Today, as many as 1,700 armed gangs are fighting over a country in which at least five governments have tried and failed to restore basic order. Djiby Diop, a 20-year-old from Senegal who spent three months amidst the chaos, explains:
'Everyone in Libya is armed now. Every guy of my age has a gun. If you don't work for them, they shoot you. If you don't give them all your money, they shoot you. Or they shoot you just for fun. Or they will throw you in prison and you have to pay 400 dinars (£200) to get released.'
Or in the words of Flavio Di Giacomo, a spokesman for the International Organisation for Migration:
'It's complete anarchy in Libya and it has become very, very dangerous for migrants.'
One consequence is that thousands of Libyan refugees are risking their lives in rough winter seas as they try to reach Italy.
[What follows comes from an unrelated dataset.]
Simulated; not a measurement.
{"formula": "K5AtCl4", "space_group": "R-3m", "property": "refractive index and optical absorption", "method": {"name": "r²SCAN+rVV10 by independent particles, moved to HSE06's gap, without excitons, local fields, phonons or spin–orbit coupling", "program": "dft", "known_error": "In our tests on 54 crystals with direct gaps over 1.2 eV, it missed the refractive index measured below the gap by 3% on average, while Abbe numbers were about a quarter too high, and absorption near the edge was often only half the measured."}, "notes": ["If p, d or f levels of At form a band edge, spin–orbit coupling mixes them, which can shrink the spread between polarisations.", "The onsets rest on HSE06's gap, which is too narrow in such halides, and leave out excitons, which lower a real edge and so take back part of that error. In our tests on five, that gap lay from 1.5 eV under the measured edge of absorption to 0.3 above it.", "The remaining notes are on the crystal's structure and ground state.", "Nearly all the compounds of At from which the hull is built are copies of like elements' compounds, so a missing competing phase is likelier than usual.", "Spin–orbit coupling, left out unless a result names it, is strong in At. In our r²SCAN tests it raised four astatides' formation energies by 0.2 eV per At atom, lowered KAtF₄'s by as much, and narrowed the astatides' gaps by up to 0.9 eV.", "The gap in r²SCAN+rVV10 is typically 20 to 30% too narrow, by our tests.", "With spin–orbit coupling a gap in r²SCAN+rVV10 is usually too narrow, so it needn't be nearer the real one than the gap without."], "caution": "Some of these results are doubtful; see the notes after them.", "values": {"refractive_index_at_long_wavelengths": 1.63, "electronic_permittivity": 2.67, "refractive_index_at_589_nm": 1.66, "birefringence_at_long_wavelengths": 0.005, "birefringence_at_589_nm": 0.004, "abbe_number": 32, "onset_of_direct_absorption_at_1_per_μm_eV": 4.03, "onset_above_band_gap_eV": 0.16, "onset_of_direct_absorption_at_10_per_μm_eV": 5.91, "direct_absorption_at_589_nm_per_μm": 0, "efficiency_of_an_ideal_solar_cell_0.5_μm_thick_by_direct_absorption_percent": 0.1}, "structure": {"cell": {"a": 4.539, "c": 55.701}, "sites": [["K", "3a", 0, 0, 0], ["K", "6c", 0, 0, 0.2084], ["K", "6c", 0, 0, 0.3957], ["At", "3b", 0, 0, 0.5], ["Cl", "6c", 0, 0, 0.0936], ["Cl", "6c", 0, 0, 0.3022]], "relaxed_in": "r²SCAN+rVV10", "starting_structure": "a guess, made by putting other elements into another crystal's structure, with its cell estimated from like compounds, by learned potentials and a fit to DFT's volumes"}, "ground_state": {"method": "r²SCAN+rVV10", "program": "dft", "energy_above_hull_meV_per_atom": 16, "magnetic_order": "none"}, "notes_on_the_results": {"notes": ["Every transition is moved up by 0.49 eV, which makes the least direct gap 3.86 eV, as in HSE06. That is also its band gap.", "The transition across r²SCAN+rVV10's least direct gap, at Γ, is allowed: its Kane energy 2|p|²/m is 1.13 eV, as a mean over polarisations (1.7 across c and 0.00 along c). That is summed over the 2 transitions within about 0.03 eV of the lowest.", "Some polarisation reaches 1 per μm at 3.94 eV, and at 5.27 eV all of them do, a spread of 1.33 eV. By axis, it is first reached at 3.94 eV across c and 5.27 eV along c. In between, the strongest absorption falls back to 1.8 per μm, at 4.24 eV.", "Up to 11 eV, the mean ε₂, smoothed by 0.1 eV, has peaks of 2.2 at 7.0 eV and 4.1 at 9.0 eV.", "Spin–orbit coupling, which is left out, narrows the least direct gap by 0.94 eV, and may move the onsets by as much. A solar cell's efficiency could be far from this one."]}, "run_times": {"this_property": ["HSE06 single point with band energies (10 atoms, 16 k-points, bands at 2 k-points): 9 s on 16 vCPUs (AMD EPYC).", "r²SCAN+rVV10 single point with independent-particle optics, 2 runs (10 atoms, 64 k-points): 21 s (1 k-point for the optics, 24 empty bands) and 1.9 min (58 empty bands, k·p interpolation between the k-points) on 4 vCPUs (AMD EPYC).", "Together these used 11 vCPU-minutes."]}}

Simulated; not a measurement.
{"formula": "RaC2O4·H2O", "space_group": "C2/m", "property": "relaxed structure and formation energy", "method": {"name": "r²SCAN", "program": "dft", "known_error": "On oxides and halides in our tests, it missed measured formation enthalpies by 0.07 eV per atom and volumes by 1% on average."}, "notes": ["A learned potential took the relaxation's first steps, and DFT finished it. No distortion of lower symmetry was looked for, except any that an order of spins or orbitals brings, so the crystal may be unstable against one.", "The values with spin–orbit coupling rest on a further run, with no atom moved. All the others leave it out.", "The hull is built from a list of measured and predicted phases of these elements, in the same method. Most of those were relaxed by a learned potential and then loosely by DFT, which in a few left the potential's cell as it was.", "The formation energy leaves out zero-point energy, which matters with so much hydrogen.", "A label such as O1 counts that element's sites, in the structure's order.", "The formation energy is relative to bcc Ra, H₂ molecules, graphite and O₂ molecules.", "Our list of phases has no other structure of this formula, so none was compared.", "Nearly all the compounds of Ra from which the hull is built are copies of like elements' compounds, so a missing competing phase is likelier than usual.", "Radium has no stable isotope, so this crystal is radioactive.", "The gap in r²SCAN is typically 20 to 30% too narrow, by our tests."], "structure": {"cell": {"a": 10.464, "b": 8.018, "c": 7.049, "beta": 122.44}, "sites": [["Ra", "4i", 0.217, 0, 0.3177], ["H", "8j", 0.0484, 0.3989, 0.8296], ["C", "8j", 0.1365, 0.0981, 0.7617], ["O", "4i", 0.4755, 0, 0.2607], ["O", "8j", 0.0883, 0.167, 0.8719], ["O", "8j", 0.1823, 0.1686, 0.6505]], "relaxed_in": "r²SCAN", "before_relaxation": {"source": "a guess, made by putting other elements into another crystal's structure, with its cell estimated from like compounds, by learned potentials and a fit to DFT's volumes", "space_group": "C2/m", "cell": {"a": 10.347, "b": 7.977, "c": 7.04, "beta": 122.23}, "sites": [["Ra", "4i", 0.2151, 0, 0.3085], ["H", "8j", 0.0393, 0.3981, 0.8105], ["C", "8j", 0.1382, 0.0978, 0.7558], ["O", "4i", 0.4929, 0, 0.2811], ["O", "8j", 0.088, 0.1689, 0.8638], ["O", "8j", 0.1849, 0.17, 0.6449]]}}, "values": {"formation_energy_eV_per_atom": -1.668, "energy_above_hull_meV_per_atom": 44, "cohesive_energy_eV_per_atom": 5.22, "band_gap_eV": 3.63, "gap_is_direct": false, "least_direct_gap_eV": 3.77, "density_g_per_cm3": 4.42, "volume_Å3_per_atom": 12.48, "magnetic_order": "none", "formation_energy_with_spin_orbit_eV_per_atom": -1.666, "band_gap_with_spin_orbit_eV": 3.62, "least_direct_gap_with_spin_orbit_eV": 3.75, "dimensions_of_bonding": 3, "is_polar": false, "nearest_neighbours_Å": {"H–O": 0.98, "C–O": 1.25, "Ra–O": 2.82}, "neighbours": {"Ra": "10 O at 2.82 to 3.03 Å", "H": "1 O at 0.98 Å, facing 1 O at 1.89 Å (O–H···O 151°)", "C": "2 O at 1.25 and 1.26 Å (127° apart) and 1 C at 1.57 Å", "O1": "2 H at 0.98 Å (112° apart) and 2 Ra at 2.94 and 2.99 Å (Ra–O–Ra 116°)", "O2": "1 C at 1.26 Å and 2 Ra at 2.99 and 3.03 Å", "O3": "1 C at 1.25 Å and 2 Ra at 2.82 and 2.89 Å"}, "lowest_mixture_of_other_formulas": [{"formula": "RaCO3", "space_group": "Pnma", "share_of_atoms": 0.5, "formation_energy_eV_per_atom": -2.386, "structure_is_by_analogy": true}, {"formula": "H2O", "space_group": "Cmc2_1", "share_of_atoms": 0.3, "formation_energy_eV_per_atom": -1.045, "structure_is_from": "the Materials Project"}, {"formula": "CO2", "space_group": "Pa-3", "share_of_atoms": 0.15, "formation_energy_eV_per_atom": -1.365, "structure_is_from": "the Materials Project"}, {"formula": "C", "share_of_atoms": 0.05}], "energy_above_that_mixture_meV_per_atom": 44}, "notes_on_the_results": {"notes": ["Through its 10 O, Ra shares a face with 1 Ra, and edges with 3 Ra. That count leaves out C.", "The relaxed crystal is itself among the listed phases, one built by analogy with a form of BaH₂C₂O₅.", "No moments survive from a start with parallel spins.", "The band gap is indirect, from the zone-boundary point k = (0.5, 0.5, −0.5) to the zone-boundary point k = (1, 0, −0.5). The least direct gap lies at a point near k = (1, 0.29, −0.5). Here k is in the reciprocal axes of the conventional cell."]}, "run_times": {"relaxation_and_ground_state": ["The learned potential PET-MAD, first guess at the structure, which DFT may not use (20 atoms): 14 s on 4 vCPUs (Intel Xeon).", "r²SCAN single point, 2 runs (20 atoms): 13 s (24 k-points) and 47 s (45 k-points, spin-polarised) on 4 vCPUs (Intel Xeon).", "r²SCAN single point (20 atoms, 150 k-points): 11 s on 16 vCPUs (Intel Xeon).", "r²SCAN relaxation (20 atoms, 45 k-points, 9 steps): 58 s on 16 vCPUs (Intel Xeon).", "r²SCAN single point with band energies, 2 runs (20 atoms, 45 k-points): 11 s (bands at 60 k-points) and 24 s (bands at 107 k-points) on 16 vCPUs (Intel Xeon).", "r²SCAN single point with band energies (20 atoms, 45 k-points, bands at 15 k-points): 21 s on 4 vCPUs (Intel Xeon).", "r²SCAN+SOC single point with band energies (20 atoms, 24 k-points, bands at 12 k-points): 28 s on 16 vCPUs (Intel Xeon).", "Together these used 42 vCPU-minutes."]}}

The bad weather and small vessels mean the journey, frequently forced at gunpoint, is 'like a death sentence'.
According to the New York Times, the fighting has damaged Libya's oil exports so severely that 'there is now a risk that the country's currency and economy will soon collapse'. Musbah Alkari, manager of the reserves department at the Central Bank of Libya, warns:
'A currency collapse is less than two years away.'
The atrocity by Islamic State terrorists took place in Sirte, a city of 100,000 people that was reduced to a smoking ruin by Nato's terror flyers in 2011. The BBC reported in 2012 that it was 'hard to find a building undamaged by bullets or shells'. Or indeed bombs.